Below are records. Return each one exactly as written.

######

Simulation summary

Calculations on TaVC2 (P4/mmm, tetragonal) with SevenNet-0 (machine-learned potential) yield a bulk modulus B0 of 328 GPa.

Computed values

When Sr2BiNbO6 (#148) is calculated with MACE-MPA-0 (machine-learned potential), the volume is 15.4 Å³ per atom.
We ran TPSS on InAl2Sb3 (I-4m2) and found that its volume is 31.7 Å³ per atom.
We ran GGA-PBEsol on L10 TaIr (+0.5% [100] uniaxial strain) and found that its volume is 15.7 Å³ per atom. When unstrained TaIr (Pmma) is measured, the volume is 15.47 Å³/atom (diffraction).
When BaHfV2O8 (#164) is calculated with HSE06 hybrid DFT, the volume is 16.6 Å³ per atom.
We ran SevenNet-0 (machine-learned potential) on Fe4Ir (#87) (+1% [110] uniaxial strain) and found that its volume is 11.9 Å³ per atom.
When MnPd2Sn (#225) is calculated with optPBE-vdW, the volume is 16.7 Å³ per atom. In the lab, it shows a volume of 16.25 Å³/atom (diffraction).
We ran vdW-DF3-opt2 on Cs2H2FCl3 (#42) and found that its volume is 26.9 Å³ per atom.
When NbZrCN (#25) is calculated with HSE06 hybrid DFT, the volume is 11.4 Å³ per atom.
When In3Ga2P3As2 (Imm2) (-1% biaxial strain in the (001) plane) is calculated with r2SCAN meta-GGA, the volume is 24.2 Å³ per atom.
When Gd2S3-type Sc2O3 is calculated with MACE-MPA-0 (machine-learned potential), the volume is 10.7 Å³ per atom. When Sc2O3 (Ia-3) is measured, the volume is 11.92 Å³/atom (diffraction).
We ran r2SCAN+D3(BJ) on HfMo3S6Te2 (P3m1) and found that its volume is 20.5 Å³ per atom.
When AgAl4 (#139) is calculated with HISS, the volume is 16.4 Å³ per atom.
We ran r2SCAN meta-GGA on Y4RuNi (#97) and found that its volume is 24.1 Å³ per atom.
When Ca2HfZrSbP3 (#6) (under 4 GPa pressure) is calculated with HSE06 hybrid DFT, the volume is 21.7 Å³ per atom.
We ran r2SCAN+SOC on Ta3Nb3As3Sb2P (#5) ((001) plane strained biaxially by -2.25%) and found that its volume is 17.8 Å³ per atom.
We ran vdW-DF3-opt1 on LaCu4In (#216) and found that its volume is 16.3 Å³ per atom.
Calculated properties

crystal  case  method  remark  QCC C_Q for Zn-67 [MHz]
a-InGaZnO4 cooled at a rate of 3 × 10¹² K/s  Zn atom (bonded to 4 O at 1.97 to 2.03 Å), defect-free, quenched sample 5  HSE06 on r2SCAN geometries  such values missed their lab check; a learned potential made the glass  28.2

######

Completed task:
Simulation summary

Calculations on TaVC2 (P4/mmm, tetragonal) with SevenNet-0 (machine-learned potential) yield a bulk modulus B0 of 328 GPa.

Computed values

When Sr2BiNbO6 (#148) is calculated with MACE-MPA-0 (machine-learned potential), the volume is 15.4 Å³ per atom.
We ran TPSS on InAl2Sb3 (I-4m2) and found that its volume is 31.7 Å³ per atom.
We ran GGA-PBEsol on L10 TaIr (+0.5% [100] uniaxial strain) and found that its volume is 15.7 Å³ per atom. When unstrained TaIr (Pmma) is measured, the volume is 15.47 Å³/atom (diffraction).
When BaHfV2O8 (#164) is calculated with HSE06 hybrid DFT, the volume is 16.6 Å³ per atom.
We ran SevenNet-0 (machine-learned potential) on Fe4Ir (#87) (+1% [110] uniaxial strain) and found that its volume is 11.9 Å³ per atom.
When MnPd2Sn (#225) is calculated with optPBE-vdW, the volume is 16.7 Å³ per atom. In the lab, it shows a volume of 16.25 Å³/atom (diffraction).
We ran vdW-DF3-opt2 on Cs2H2FCl3 (#42) and found that its volume is 26.9 Å³ per atom.
When NbZrCN (#25) is calculated with HSE06 hybrid DFT, the volume is 11.4 Å³ per atom.
When In3Ga2P3As2 (Imm2) (-1% biaxial strain in the (001) plane) is calculated with r2SCAN meta-GGA, the volume is 24.2 Å³ per atom.
When Gd2S3-type Sc2O3 is calculated with MACE-MPA-0 (machine-learned potential), the volume is 10.7 Å³ per atom. When Sc2O3 (Ia-3) is measured, the volume is 11.92 Å³/atom (diffraction).
We ran r2SCAN+D3(BJ) on HfMo3S6Te2 (P3m1) and found that its volume is 20.5 Å³ per atom.
When AgAl4 (#139) is calculated with HISS, the volume is 16.4 Å³ per atom.
We ran r2SCAN meta-GGA on Y4RuNi (#97) and found that its volume is 24.1 Å³ per atom.
When Ca2HfZrSbP3 (#6) (under 4 GPa pressure) is calculated with HSE06 hybrid DFT, the volume is 21.7 Å³ per atom.
We ran r2SCAN+SOC on Ta3Nb3As3Sb2P (#5) ((001) plane strained biaxially by -2.25%) and found that its volume is 17.8 Å³ per atom.
We ran vdW-DF3-opt1 on LaCu4In (#216) and found that its volume is 16.3 Å³ per atom.
Calculated properties

crystal  case  method  remark  QCC C_Q for Zn-67 [MHz]
a-InGaZnO4 cooled at a rate of 3 × 10¹² K/s  Zn atom (bonded to 4 O at 1.97 to 2.03 Å), defect-free, quenched sample 5  HSE06 on r2SCAN geometries  such values missed their lab check; a learned potential made the glass  28.2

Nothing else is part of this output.